March 8, 2006 2:25 PM PST
Intel peels back the layers of Core
Intel's strategy was, at one point, to emphasize frequency improvements as the driving force behind better performance, said Steve Pawlowski, an Intel senior fellow and chief technology officer in the company's Digital Enterprise Group.
But those days will soon come to an end with the introduction of three new chips--code-named Merom, Conroe and Woodcrest--based on the Core microarchitecture. Merom is a notebook chip, Conroe is slated for desktops, and Woodcrest is for servers. Intel has said all three will deliver significant performance increases compared with current chips--as much as an 80 percent improvement in the case of Woodcrest--while consuming less power.

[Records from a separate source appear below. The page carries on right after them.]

Calculated properties

When a 2D form of TiSSe (+3% uniaxial strain in its plane, at right angles to a shortest lattice vector, other dimensions held) is calculated with DFT (r2SCAN), the energy difference ΔE with respect to the unstrained lattice is 5.858 meV per atom and the uniaxial stress (tension positive) is 2.129 N/m.
We ran PET-MAD-S 1.6+D3(BJ) (machine-learned potential) on WMoS2Se2 (P3m1) (-4.5% biaxial strain in the (0001) plane) and found that its energy difference ΔE with respect to the unstrained lattice is 63.92 meV per atom and its direction-averaged in-plane stress σ_ip (positive for tension) is -12.41 GPa.
When Sc2InN3 (C2/m) (-2.4% biaxial strain in the (001) plane, other dimensions held) is calculated with DFT (LDA) (remark: doubtful), the energy difference ΔE with respect to the unstrained lattice is 23.82 meV per atom.
When CoPd (Pmmn) (+0.75% biaxial strain in the (010) plane) is calculated with MEAM (force field) (remark: doubtful: it relaxed to a cell whose proportions differ from the given one's by over 8%), the energy difference ΔE with respect to the unstrained lattice is 2.282 meV per atom and the direction-averaged in-plane stress σ_ip (positive for tension) is 3.695 GPa.
When InGaAlAs3 (P3m1) (+1.5% uniaxial strain along [11-20]) is calculated with SevenNet-0 (machine-learned potential), the energy difference ΔE with respect to the unstrained lattice is 1.119 meV per atom and the σ (uniaxial, tension positive) is 0.930 GPa.
When Cr2Nb2C3Si (P3m1) (+0.5% biaxial strain in the (0001) plane) is calculated with PET-OMat-S (machine-learned potential), the energy difference ΔE with respect to the unstrained lattice is 0.555 meV per atom and the direction-averaged in-plane stress σ_ip (positive for tension) is 1.565 GPa.
When WMo3Se2Te6 (P3m1) (+0.75% uniaxial strain along [0001]) is calculated with rVV10, the energy difference ΔE with respect to the unstrained lattice is 0.202 meV per atom and the σ (uniaxial, tension positive) is 0.343 GPa.
We ran r2SCAN+rVV10 on D019 Ti3Al (-0.5% uniaxial strain along [0001]) and found that its energy difference ΔE with respect to the unstrained lattice is 0.263 meV per atom and its σ (uniaxial, tension positive) is -0.996 GPa.
When a 2D form of WS2 (+2% biaxial strain in its plane) is calculated with GFN1-xTB (tight binding), the energy difference ΔE with respect to the unstrained lattice is 9.981 meV per atom and the avg. in-plane σ_2D (tension > 0) is 2.586 N/m.
We ran GFN1-xTB (tight binding) on a 2D form of WZrS4 (-1% uniaxial strain in its plane, at right angles to a shortest lattice vector) and found that its energy difference ΔE with respect to the unstrained lattice is 0.840 meV per atom and its uniaxial stress (tension positive) is -0.591 N/m.
When Ga2PAs (Cm) (+3.6% biaxial strain in the (010) plane) is calculated with MACE-MPA-0 (machine-learned potential), the energy difference ΔE with respect to the unstrained lattice is 20.44 meV per atom and the direction-averaged in-plane stress σ_ip (positive for tension) is 3.869 GPa.
We ran PET-OMAD-S (machine-learned potential) on Ga5AlAs6 (P3m1) (-1.6% uniaxial strain along [1-100]) and found that its energy difference ΔE with respect to the unstrained lattice is 1.743 meV per atom and its σ (uniaxial, tension positive) is -1.550 GPa.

One of the ways that the new architecture makes this happen is through macro-ops fusion and micro-ops fusion, said Ofri Wechsler, an Intel fellow and director of the company's mobility microprocessor architecture. For some time, Intel's chips have been breaking down instructions into smaller, more digestible pieces as they move through the chip. When Banias--the Pentium M chip that is the model for the Core architecture--was introduced in 2003, it used a technique called micro-ops fusion to glue pieces taken from the same instruction back together. This reduced the overall amount of work the processor needed to do to complete a task.
With the Core microarchitecture, Intel's chips can piece together more of these micro-ops, Wechsler said. But the new chips will also be able to combine separate large instructions that usually appear in pairs into a single instruction. This is known as macro-ops fusion. This increases performance, but also reduces the amount of power used by the chip, since it doesn't have to work as hard to get the same amount of work done, he said.

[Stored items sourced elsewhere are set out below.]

Simulation summary

reduced-density amorphous InGaZnO4 (ρ = 5.53 g cm⁻³), Zn atom (bonded to 4 O; to 5 O without the defect; 2.64 Å from the defect) at an O vacancy (charge 0; the missing O was bonded to 1 In, 1 Ga and 2 Zn; nearest metals Ga at 1.6 Å, Zn at 1.8 Å, In at 2.2 Å, Zn at 2.6 Å and Ga at 3.5 Å) | HSE06 on r²SCAN geometries (remark: such values missed their lab check; a learned potential made the glass) | C_Q(⁶⁷Zn): -14.4 MHz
Task: estimate the DFT (PBEsol) result for M'-YTaO4.
Answer: mean bond length at the Y site for 8-fold coordination 2.354 Å

Task: estimate the DFT (PBE) result for monoclinic YLuTa2O8 (No. 3).
Answer: mean bond length at the Y site for 8-fold coordination 2.403 Å and mean bond length at the Lu site for 8-fold coordination 2.388 Å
First-principles data

Within DFT (r2SCAN), Rh4Co [I4/m, no. 87] is found to have a mean atomic volume of 13.3 A^3/atom.
Ca2FeO3 [P-3m1, no. 164] was studied in N12, where its mean atomic volume equals 11.9 A^3/atom.
Within hybrid DFT (HSE06), Hf2GaO [P6_3/mmc, no. 194] is found to have a mean atomic volume of 15.3 A^3/atom.
Within PET-OMat-S (machine-learned potential), CaRh2Zn2B [P4/mmm, no. 123] is found to have a mean atomic volume of 16.2 A^3/atom.
ZrNb2CN2 [I4/mmm, no. 139] was studied in DFT-PBEsol, where its mean atomic volume equals 11.2 A^3/atom.
Within DFT (LDA), InAlTe2 [Cc, no. 9] is found to have a mean atomic volume of 28.6 A^3/atom.
SrSnSe2 [Cm] was studied in PET-OMAD-S (machine-learned potential), where its mean atomic volume equals 28.4 A^3/atom.
Within hybrid DFT (HSE06), SrRuTeO6 [P312, no. 149] (P = 5 GPa) is found to have a mean atomic volume of 13.4 A^3/atom.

Pawlowski and Wechsler also reviewed several aspects of the design of the Core chips, such as a shared cache and faster processing of multimedia instructions.
One design technique that doesn't appear imminent is an integrated memory controller, which is a prominent feature of Intel rival Advanced Micro Devices' chips. Pawlowski was on the team that almost 12 years ago designed the front-side bus architecture that Intel continues to use in its chips, he said.
A system's memory controller handles the interaction between the CPU and memory. In AMD's chips, that feature is built onto the chip where it can run at the same speed as the processor and quickly access data stored in memory. Intel's designs use a front-side bus, so the complexity of that transaction is handled outside the chip. This is slower, but more flexible, since Intel doesn't have to redesign its chips as memory standards change. And it's also cheaper, according to Intel CEO Paul Otellini.
The improvements that Intel has built into the Core microarchitecture chips will ensure that Intel won't pay a penalty for the front-side bus in the short term, Pawlowski said. At the same time, extending the lifespan of that bus technology allows Intel to take advantage of a ton of accumulated knowledge within the company about the bus, he said.